The IA's latest Investment Management Survey showed that pension fund assets as a share of institutional assets under management declined "sharply" to about 51 per cent, down from 56 per cent in 2023.
This marked a continuation of a multi-year fall for pension assets, whilst conversely,
insurance mandates continued to rise, reaching 28 per cent (from 26 per cent in 2023).
This was driven by a fall in defined benefit (DB) assets, as the IA noted that many DB schemes are winding down, prompting a 12 per cent in DB assets to £1.7trn, compared with £1.9trn in 2023.
On top of the reduction in DB assets, the survey found that the changing composition of the pensions market is largely attributable to a contraction in corporate pension schemes, which declined to 43.1 per cent from 47.3 per cent over the past year.
In contrast, however, Local Government Pension Scheme (LGPS) assets remained resilient and continue to grow each year, reaching £415bn by the end of 2024.
Workplace defined contribution (DC) assets also continued to grow as a proportion of pension fund assets, rising to £650bn last year, a 40 per cent increase since 2019.
In addition to this, individual and self-invested DC arrangements rose from £750bn to £820bn.
The IA highlighted this as evidence of a structural shift in the pensions market as DC becomes the dominant form of scheme, suggesting that, if the UK pursues policy reforms that unlock the benefits of scale in the LGPS and DC sectors, it could deliver sustainable investment returns and deploy productive capital to support economic growth.
IA director of market insights and fund sectors, Miranda Seath, said: “2024 marked a period of evolution for the UK pensions market.
"While the resilience of the wider UK investment management sector is evident in the continued demand for its products and services both domestically and internationally, with AUM rising to a record £10trn in 2024, pensions had a more complex story.

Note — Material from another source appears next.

Within r2SCAN-L, InGaBP3 [Cm] is found to have a theoretical band gap of 0.74 eV. LaRh₂Si₂N [#139] (under biaxial strain of +4.5% in the (100) plane, other dimensions fixed) was studied in DFT-HSE06 (remark: without LO-TO splitting), where its top optical phonon equals 778 cm-1. Within DSH+SOC, AuGeTaO5 [C2/c] (on the lattice of AgGeTaO5) is found to have a theoretical band gap of 3.31 eV. Within rev-vdW-DF2, GaAl₂As₂Sb [#8] is found to have a volume of 25.3 Å³/atom. KZnSb [P-6m2] was studied in DFT-r2SCAN, where its energy of formation equals -0.51 eV/atom. Within PET-OMat-S (machine-learned potential), BaSrH₃Cl [#12] is found to have an energy of formation of -1.10 eV/atom. Ba2ZrSnO6 [Fm-3m] was studied in DFT-r2SCAN, where its shear modulus (Hill average) equals 99.66 GPa, its Young's modulus (Hill average) equals 248.2 GPa, its elastic constant C11 equals 303.2 GPa, its elastic constant C12 equals 92.21 GPa and its elastic constant C44 equals 95.97 GPa. Ti₂Al₅Ag [#38] was studied in DFT-HSE06, where its net moment equals 0.16 μB/atom. ordered Ga₀.₅Al₀.₅N [#115] (+0.8% biaxial strain parallel to (001)) was studied in DFT-r2SCAN, where its strain normal to the (001) plane equals -0.898 %. AlNiP [#139] was studied in DFT (LDA), where its energy of formation equals -0.48 eV/atom. Within DFT-HSE06, Mg₂BN₂I [#15] is found to have an energy of formation of -1.02 eV/atom. Within HSE06+BSE, ilmenite-type ZnTiO₃ is found to have a binding energy of the lowest direct exciton of 0.408 eV, an energy of the lowest bright exciton of 4.407 eV and a refractive index at 589 nm with excitons of 2.404.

"Although pension funds remained the largest institutional client base, if we look closer, a shift in the balance between DB and DC pensions is clear.
“Primarily, the interest rate environment prompted changes to the institutional client mix.
"Higher interest rates again helped more DB schemes to achieve full funding, shifting institutional assets away from pension funds to insurers as the schemes de-risk through buy outs or bulk annuitisation. This was partly reflected in the decline of pension fund assets and a rise in the percentage of assets managed on behalf of insurance clients.
“That said, workplace defined contribution assets continue to grow.
"If the UK pursues policy reforms that unlock the benefits of ‘sophisticated scale’ in the LGPS and DC sectors, it can unlock new opportunities to deliver sustainable investment returns for savers and deploy productive capital to support economic growth.
“As the UK’s pension system evolves and the risk of under saving for retirement is borne by the individual, the IA has called for greater saver engagement with their retirement choices and a stronger focus on retirement outcomes.”